Tuesday, November 20, 2012

How Charter Schools Fleece Taxpayers


by Timothy Noah

Christopher Furlong/Getty Images
In government, if I help myself to taxpayer dollars, we call that embezzlement and I go to jail. In the private sector, if I help myself to taxpayer dollars, we call that innovation and I get hailed as a visionary exponent of public-private partnership. That’s the lesson of a Nov. 17 investigation by Anne Ryman of the Arizona Republic into the state’s charter schools.
In her examination of Arizona’s 50 largest nonprofit charter schools and all of Arizona's nonprofit charter schools with assets exceeding $10 million, Ryman found “at least 17 contracts or arrangements, totaling more than $70 million over five years and involving about 40 school sites, in which money from the non-profit charter school went to for-profit or non-profit companies run by board members, executives or their relatives.” That says to me that in Arizona, at least, charter-school corruption isn’t the exception. It’s the rule. And that’s just in the nonprofit charter schools. Documentation for the for-profit schools is not publicly available. What are the odds that charter-school proprietors operating in the dark are less inclined to enrich themselves at public expense?
The self-dealing is entirely legal. All you have to do is get yourself an exemption from state laws requiring that goods and services be bid competitively. Clearly these exemptions aren’t difficult to acquire, because 90 percent of Arizona’s charter holders—not 90 percent of the charter schools surveyed by the Arizona Republic, but 90 percent of all the state's charter schools—have acquired permanent exemptions from state competitive bidding requirements. No exemption has ever been withdrawn by the state. If you are a charter-school officer and you stand to benefit personally from some financial transaction with the school, you may not vote on whether to make the purchase. But that’s about the only rule.
The result? “The schools’ purchases from their own officials,” Ryman writes, “range from curriculum and business consulting to land leases and transportation services. A handful of non-profit schools outsource most of their operations to a board member’s for-profit company.” A nonprofit called Great Hearts Academies runs 15 Arizona charter schools. Since 2009, according to Ryman, the schools have purchased $987,995 in books from Educational Sales Co., whose chairman, Daniel Sauer, is a Great Hearts officer. And that doesn’t count additional book purchases made directly by parents. Six of the Great Hearts schools have links on their Web sites for parents who wish to make such purchases. The links are, of course, to Educational Sales Co. Since 2007 Sauer has donated $50,400 to Great Hearts. You can call that philanthropy, or you can call that an investment on which Sauer’s company received a return of more than 1800 percent. I’m not sure even Russian oligarchs typically get that much on the back end.
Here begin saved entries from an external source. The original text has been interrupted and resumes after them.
54
Lattice="11.48 0 0 -4.7718 9.3161 0 0 0 20" pbc="T T F"
Si 0.788 1.233 6
Si 4.815 4.577 6
Si -1.598 5.891 6
Si 2.429 9.235 6
Hf 9.566 1.217 6.156
Hf 3.223 2.393 6.156
Hf 7.18 5.875 6.156
Hf 0.837 7.051 6.156
Hf 6.514 2.595 6.669
Hf 0.172 3.771 6.669
Hf 4.129 7.253 6.669
Hf -2.214 8.428 6.669
Si 4.923 0.411 6.825
Si 8.95 3.754 6.825
Si 2.537 5.069 6.825
Si 6.564 8.412 6.825
Si 2.329 3.303 8.543
Si 7.395 4.618 8.543
Si -0.057 7.961 8.543
Si 5.009 9.276 8.543
Hf 0.72 1.065 8.704
Hf 4.673 4.613 8.752
Hf -1.598 5.728 8.82
Hf 2.288 9.281 8.784
Hf 4.022 1.328 9.232
Hf 6.74 7.143 9.247
Si -2.324 8.367 9.246
Hf 9.222 2.496 9.269
Si 0.11 3.705 9.308
Si 6.466 2.545 9.385
Si 4.015 7.195 9.377
Hf 1.639 5.959 9.461
Hf 4.923 9.251 11.135
Hf 2.381 2.952 11.156
Si -0.091 1.918 11.29
Si 5.114 3.425 11.314
Hf 7.462 4.765 11.266
C 7.671 6.897 11.286
Hf -0.241 8.316 11.269
Si 2.47 8.27 11.507
Hf -3.36 9.061 11.526
C 3.281 0.86 11.568
Hf 7.235 1.634 11.747
C 9.549 2.171 11.67
Hf -0.462 4.527 11.7
C 1.847 4.949 11.729
Hf 3.919 5.817 11.674
Si -2.132 6.604 12.058
Si 6.125 7.19 12.295
C 5.97 0.094 12.534
Si 1.365 6.451 12.64
Si 4.645 1.369 12.723
C -2.312 4.988 12.829
Si 8.791 3.264 13.162

A slab (C6Hf24Si24), relaxed in rev-vdW-DF2 with the first 20 atoms held:
54
Lattice="11.48 0 0 -4.7718 9.3161 0 0 0 20" pbc="T T F"
Si 0.788 1.233 6
Si 4.815 4.577 6
Si -1.598 5.891 6
Si 2.429 9.235 6
Hf 9.566 1.217 6.156
Hf 3.223 2.393 6.156
Hf 7.18 5.875 6.156
Hf 0.837 7.051 6.156
Hf 6.514 2.595 6.669
Hf 0.172 3.771 6.669
Hf 4.129 7.253 6.669
Hf -2.214 8.428 6.669
Si 4.923 0.411 6.825
Si 8.95 3.754 6.825
Si 2.537 5.069 6.825
Si 6.564 8.412 6.825
Si 2.329 3.303 8.543
Si 7.395 4.618 8.543
Si -0.057 7.961 8.543
Si 5.009 9.276 8.543
Hf 0.714 1.091 8.712
Hf -1.617 5.751 8.724
Hf 4.669 4.583 8.801
Hf 2.285 9.272 8.812
Hf 3.977 1.331 9.218
Hf 6.842 7.134 9.153
Si -2.314 8.423 9.242
Si 0.073 3.721 9.337
Hf 9.181 2.493 9.354
Si 6.422 2.552 9.406
Hf 1.624 5.982 9.389
Si 4.064 7.148 9.355
Hf 2.328 3.089 11.146
Hf 7.297 4.875 11.237
Si -2.379 6.84 11.205
Hf 5.144 8.927 11.218
Si -0.183 2.023 11.347
Hf -0.193 8.424 11.251
C 7.215 7.242 11.409
Si 2.517 8.31 11.521
Hf -3.248 9.313 11.523
C 3.411 1.042 11.565
Hf -0.452 4.95 11.611
Hf 7.264 1.596 11.713
C 9.453 1.641 11.684
C 1.758 5.068 11.742
Hf 3.806 5.876 11.703
Si 5.07 3.508 11.753
Si 9.12 3.34 12.394
C 6.027 0.059 12.615
C 5.619 5.091 12.619
Si 1.357 6.566 12.748
Si 4.717 1.328 12.902
Si 6.08 6.863 12.883

A slab (C6Hf24Si24), relaxed in rev-vdW-DF2 with the first 20 atoms held:
54
Lattice="11.48 0 0 -4.7718 9.3161 0 0 0 20" pbc="T T F"
Si 0.788 1.233 6
Si 4.815 4.577 6
Si -1.598 5.891 6
Si 2.429 9.235 6
Hf 9.566 1.217 6.156
Hf 3.223 2.393 6.156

It's happening in other states, too. In 2011 Christopher Magan and Margo Rutledge Kissell told a strikingly similar story about Dayton’s Richard Allen Schools in the Dayton Daily News. That article led to an investigation by Ohio’s state auditor and, in this instance, the recovery of some funds. This past May, a San Bernardino County school district shut down the Adalanto Charter Academy because (according to the San Bernardino County Sentinal) “much of the academy’s academic imperative was suborned to the mercenary intent of those involved at the school.” (Details here.) A 2008 Washington Post investigation by David S. Fallis and April Witt “found conflicts of interest involving almost $200 million worth of business deals, typically real estate transactions, at more than a third of the District's 60 charter schools.”
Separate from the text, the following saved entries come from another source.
Y -15.895 -10.677 -10.601
Y -10.613 -10.607 -10.606
Y -5.3 -10.608 -10.6
Y -13.277 -8.299 -10.609
Y -2.653 -8.29 -10.609
Y -7.958 -7.612 -10.606
Y -15.911 -5.322 -10.597
Y -10.608 -5.306 -10.615
Y -13.256 -2.995 -10.604
O -9.105 -14.538 -9.559
O -12.111 -11.982 -9.564
O -6.792 -9.227 -9.568
O -3.805 -6.679 -9.57
O -14.43 -6.696 -9.546
O -9.124 -3.87 -9.543
O -16.929 -12.151 -9.307
O -9.581 -17.389 -9.246
O -14.867 -14.415 -9.238
O -6.341 -12.1 -9.228
O -17.705 -9.494 -9.184
O -11.677 -9.117 -9.228
O -1.023 -9.114 -9.235
O -9.562 -6.779 -9.228
O -11.986 -14.863 -9.12
O -9.232 -11.651 -9.116
O -14.595 -9.569 -9.112
O -3.905 -9.566 -9.112
O -6.676 -6.332 -9.107
O -11.979 -4.256 -9.094
O -9.011 -0.905 -8.905
Y -10.608 -13.256 -8.296
Y -5.301 -7.958 -8.301
Y -10.623 -2.699 -8.27
Y -15.912 -7.972 -8.22
Y -8.295 -15.916 -7.955
V -18.415 -10.609 -7.956
Y -12.932 -10.609 -7.957
Y -7.611 -10.609 -7.957
Y -8.295 -5.302 -7.958
Y -2.998 -5.297 -7.959
Y -5.303 -2.637 -7.693
Y -10.608 -7.962 -7.618
O -14.595 -11.649 -6.801
O -9.232 -9.567 -6.797
O -11.986 -6.355 -6.793
O -1.371 -6.353 -6.82
O -6.697 -4.158 -6.803
O -9.562 -14.438 -6.685
O -11.677 -12.101 -6.686
O -6.341 -9.117 -6.685
O -4.259 -6.789 -6.686
O -9.58 -3.828 -6.668
O -7.096 -1.115 -6.729
O -9.104 -6.679 -6.354
O -3.821 -3.913 -6.368
O -6.792 -11.991 -6.345
O -12.111 -9.236 -6.349
Y -13.277 -12.919 -5.305
Y -10.613 -10.611 -5.307
Y -5.3 -10.61 -5.313
Y -7.953 -8.303 -5.311
Y -2.648 -7.614 -5.309
Y -10.613 -5.327 -5.302
Y -5.302 -5.286 -5.316
Y -8.007 -3.009 -5.304
O -6.793 -6.671 -4.264
O -1.492 -3.923 -4.263
O -9.121 -11.994 -4.249
O -9.562 -9.119 -3.922
O -6.363 -3.778 -3.946
O -4.291 -1.479 -3.935
O -11.994 -11.654 -3.806
O -6.675 -9.565 -3.818
O -3.925 -6.338 -3.828
Y -10.612 -13.259 -2.986
Y -5.304 -7.955 -3.005
Y -8.289 -10.614 -2.67
Y -7.6 -5.304 -2.652
O -3.926 -4.271 -1.476
O -6.363 -6.831 -1.359
O -9.079 -9.237 -1.032

A periodic cell (O96VY63, atomic moments summing to 1.9 μB), relaxed in r2SCAN:
160
Lattice="-10.6087 -10.6087 0 -10.6087 0 -10.6087 0 -10.6087 -10.6087" pbc="T T T"
Y -21.169 -21.19 -21.183
O -12.049 -11.979 -20.17
O -14.864 -14.42 -19.839
O -17.293 -16.977 -19.723
Y -13.605 -15.916 -18.566
Y -12.9 -10.609 -18.564
Y -15.907 -13.261 -18.219
Y -10.568 -7.981 -18.229
O -9.116 -9.647 -17.5
O -17.291 -14.87 -17.408
O -14.525 -11.649 -17.407
O -16.97 -19.786 -17.326
O -14.887 -17.42 -17.289
O -11.645 -12.111 -17.293
O -19.715 -17.313 -16.966
O -14.419 -14.537 -16.952
O -12.05 -9.239 -16.957
Y -7.934 -8.339 -15.956
Y -13.267 -18.228 -15.913
Y -15.915 -15.915 -15.909
Y -10.61 -15.914 -15.912
Y -18.566 -13.609 -15.912
Y -13.254 -12.914 -15.91
Y -15.908 -10.609 -15.912
Y -10.562 -10.635 -15.947
Y -10.604 -5.314 -15.915
O -14.437 -19.851 -14.889
O -17.407 -17.303 -14.882
O -12.101 -14.534 -14.867
O -9.101 -11.991 -14.86
O -14.411 -9.231 -14.872
O -9.563 -9.121 -14.57
O -11.653 -17.409 -14.534
O -16.957 -14.419 -14.53
O -14.865 -12.101 -14.528
O -11.651 -6.797 -14.537
O -14.535 -16.962 -14.418
O -19.84 -14.872 -14.418
O -9.225 -14.866 -14.428
O -11.97 -11.641 -14.432
O -6.684 -9.579 -14.434
Y -15.918 -18.573 -13.614
Y -10.605 -13.259 -13.606
Y -18.219 -15.913 -13.26
Y -12.919 -15.912 -13.261
Y -13.604 -10.607 -13.254
Y -8.3 -10.605 -13.261
Y -2.996 -10.611 -13.266
Y -12.916 -5.304 -13.26
Y -10.606 -18.566 -12.917
Y -15.918 -13.253 -12.905
Y -5.299 -13.263 -12.911
Y -10.607 -7.958 -12.928
O -11.971 -20.184 -12.089
O -9.225 -16.96 -12.093
O -14.536 -14.865 -12.102
O -17.292 -11.639 -12.087
O -6.679 -11.65 -12.1
O -11.988 -9.562 -12.101
O -9.231 -6.346 -12.102
O -11.653 -14.416 -11.986
O -20.171 -12.097 -11.952
O -9.564 -12.1 -11.985
O -14.881 -9.109 -11.98
O -4.256 -9.117 -11.992
O -6.349 -6.798 -11.99
O -11.65 -3.812 -11.983
O -12.101 -17.292 -11.654
O -6.795 -14.538 -11.651
O -9.116 -9.225 -11.66
O -12.096 -6.68 -11.651
O -17.407 -14.523 -11.638
O -14.436 -11.975 -11.632
O -3.803 -11.987 -11.647
Y -7.963 -18.245 -10.584
Y -15.914 -15.912 -10.611
Y -10.61 -15.912 -10.609
Y -13.266 -13.598 -10.607
Y -18.543 -12.88 -10.565
Y -7.955 -12.915 -10.608
Y -15.943 -10.6 -10.57
Y -10.608 -10.605 -10.608
Y -5.299 -10.608 -10.608
Y -13.266 -8.295 -10.607
Y -2.645 -8.304 -10.61
Y -7.958 -7.609 -10.609
Y -15.909 -5.315 -10.606
Y -10.604 -5.295 -10.604
Y -13.244 -2.99 -10.6
O -9.115 -14.533 -9.566
O -12.101 -11.983 -9.565
O -6.795 -9.228 -9.567
O -14.423 -6.685 -9.562
O -3.81 -6.68 -9.568
O -9.107 -3.904 -9.554
O -17.529 -9.317 -9.429
O -9.568 -17.405 -9.234
O -14.887 -14.406 -9.232
O -6.342 -12.102 -9.229
O -16.969 -12.042 -9.195
O -11.656 -9.114 -9.228
O -1.036 -9.107 -9.227
O -9.565 -6.79 -9.228
O -11.992 -14.863 -9.116
O -9.227 -11.649 -9.114
O -14.545 -9.559 -9.114
O -3.916 -9.568 -9.113
O -6.682 -6.347 -9.111
O -11.973 -4.248 -9.101
O -9.115 -0.963 -9.02
Y -10.609 -13.259 -8.301
Y -15.942 -7.989 -8.28
Y -5.299 -7.956 -8.302
Y -10.568 -2.629 -8.29
Y -8.299 -15.915 -7.959
V -18.227 -10.611 -7.956
Y -12.922 -10.609 -7.956
Y -7.607 -10.609 -7.955
Y -8.299 -5.303 -7.952
Y -2.996 -5.301 -7.954
Y -10.609 -7.958 -7.61
Y -5.333 -2.621 -7.632
O -14.545 -11.659 -6.798
O -9.228 -9.568 -6.798
O -11.992 -6.354 -6.796
O -1.365 -6.361 -6.81
O -6.685 -4.241 -6.797
O -9.565 -14.427 -6.683
O -11.657 -12.103 -6.684
O -6.342 -9.115 -6.682
O -4.256 -6.798 -6.681
O -9.568 -3.813 -6.677
O -6.92 -1.293 -6.483
O -3.814 -3.924 -6.35
O -6.794 -11.989 -6.344
O -12.101 -9.235 -6.346
O -9.115 -6.684 -6.345
Y -13.266 -12.923 -5.304
Y -10.608 -10.613 -5.304
Y -7.954 -8.302 -5.303
Y -2.636 -7.619 -5.311
Y -5.3 -5.294 -5.305
Y -7.962 -2.973 -5.329
Y -5.334 -0.009 -5.342
O -9.116 -11.993 -4.252
O -6.794 -6.679 -4.26
O -1.488 -3.929 -4.26
O -9.565 -9.118 -3.928
O -6.351 -3.79 -3.936
O -4.273 -1.501 -3.932
O -11.988 -11.655 -3.811
O -6.679 -9.568 -3.812
O -3.919 -6.347 -3.816
Y -10.607 -13.259 -2.984
Y -5.3 -7.955 -2.999
Y -8.3 -10.612 -2.651
Y -7.613 -5.305 -2.652
O -3.919 -4.263 -1.486
O -6.351 -6.818 -1.366
O -9.102 -9.225 -1.055

A periodic cell (O96VY63, charge -2, atomic moments summing to 2 μB), relaxed in r2SCAN:
160
Lattice="-10.6087 -10.6087 0 -10.6087 0 -10.6087 0 -10.6087 -10.6087" pbc="T T T"
Y -21.201 -21.201 -21.205
O -12.08 -11.976 -20.17
O -14.863 -14.415 -19.835
O -17.294 -16.912 -19.725
Y -13.599 -15.924 -18.57
Y -12.92 -10.619 -18.558
Y -15.913 -13.274 -18.212
Y -10.567 -8.001 -18.228
O -9.167 -9.585 -17.477
O -17.302 -14.872 -17.399
O -14.562 -11.65 -17.404
O -14.866 -17.397 -17.297
O -11.75 -12.14 -17.3
O -16.884 -19.691 -17.247
O -19.712 -17.302 -16.958
O -14.433 -14.544 -16.954
O -12.064 -9.257 -16.971
Y -10.482 -10.73 -16.026
Y -7.927 -8.351 -15.967
Y -13.28 -18.232 -15.921
Y -15.921 -15.937 -15.924
Y -18.564 -13.617 -15.907
Y -13.271 -12.931 -15.898
Y -15.913 -10.616 -15.902
Y -10.601 -5.327 -15.916
O -17.415 -17.303 -14.866
O -12.121 -14.563 -14.857
O -14.415 -9.242 -14.879
O -14.398 -19.835 -14.843
O -9.1 -12.021 -14.767
O -9.546 -9.153 -14.562
O -11.685 -17.44 -14.522
O -16.954 -14.425 -14.528
O -14.885 -12.103 -14.525
O -11.646 -6.81 -14.541
O -14.549 -16.96 -14.42
O -19.834 -14.88 -14.417
O -9.251 -14.879 -14.44
O -11.976 -11.687 -14.43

Arizona is perhaps extreme in the amount of latitude it grants charter school officials to enrich themselves, but indifferent enforcement of more strict legal prohibitions has the same effect. In D.C., for instance, a city official told Fallis and Witt that the relevant statute was enforced “on a case-by-case basis,” i.e., hardly ever. A Nov. 18 Post story further reported that private schools participating in the city’s voucher program—which in many cases are indistinguishable from charter schools—don’t even have to report to the city how many publicly funded students they have, or how well they’re performing. So in addition to providing ample opportunities for self-enrichment, at least some public-private experiments in K-12 education are free of any tedious public obligation to demonstrate that anybody on the premises is learning anything at all. The more doctrinaire education reform advocates, one senses, would just as soon not know.